Final year economics students at Sheffield University are furious after an exam this week contained questions they found “impossible”.
The paper, on the economics of cities, contained compulsory questions on topics they had never been taught, say the students.
More than 90% of those who took the exam have now signed an online petition demanding the university investigate.
The university said all questions were based on topics taught in the course.
But, in a tweet, one candidate complained: “Question three may as well have been in Chinese.”
Another asked: “How can they write a paper and include questions on something we haven’t been taught, or told to research?”
Just over 100 students took the exam on Wednesday.
Well, here is question 3. And it’s 30 years since I did any formal economics (or, indeed, any algebra and I never really did cotton on to that anyway). But I reckon that anyone reasonably attentive should be able to get 50% on this question in about 5 minutes.

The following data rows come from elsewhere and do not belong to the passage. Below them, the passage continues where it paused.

Cl10 0.00013 -0.00024 0.00108
Cl11 -0.00007 -0.00002 0.00038
Cl12 0.00148 0.00100 -0.00134
Cl13 -0.00088 -0.00057 0.00044
Cl14 0.00222 -0.00033 -0.00189
Cl15 0.00213 -0.00069 0.00025
Cl16 -0.00028 0.00035 -0.00044
Cl17 0.00014 -0.00108 0.00065
Cl18 0.00022 0.00020 -0.00122
Cl19 0.00018 0.00136 -0.00173
Cl20 0.00070 0.00005 0.00028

Coordination costs are just what they say on the tin. There’s value to the division and specialisation of labour (derived from Adam Smith). There’s value to comparative advantage and trade in the resultant production (Smith and Ricardo). However, there’s obviously costs associated with finding the people one is going to divide and specialise with, who one is going to trade with, discovering what is comparative and so on. These are coordination costs. A close analogue is that we know that there are economies of scale at times: but we also should be aware that there are diseconomies of scale.
That the exponent on N is greater than 1 is simply a reflection of the thought that coordination costs rise with the number of people being coordinated with. To assume otherwise would be to assume that we had declining coordination costs with scale: that 2 billion people could work out how to divide, specialise and trade more easily than 2 people could. This is neither a reflection of the world we see out the window nor a reasonable starting assumption. Therefore we don’t make it.
The graph, well, I can’t work out how to draw an electronic graph. But axes, two lines. Optimal city size is where the lines cross. Must be: when the rise in coordination costs is lower than the extra production then the people in the city will be richer in a larger one. Where the marginal coordination costs are higher than the extra production then richer in a smaller one. What that actual size is depends upon what the actual values of the parameters are.
c) would take a bit more thinking about (hey, you have a go!). Just the above would provide a pass I’m pretty sure. Probably a Desmond these days actually.
And seriously folks, you really don’t need to be in your final year of an economics degree in order to get the above right.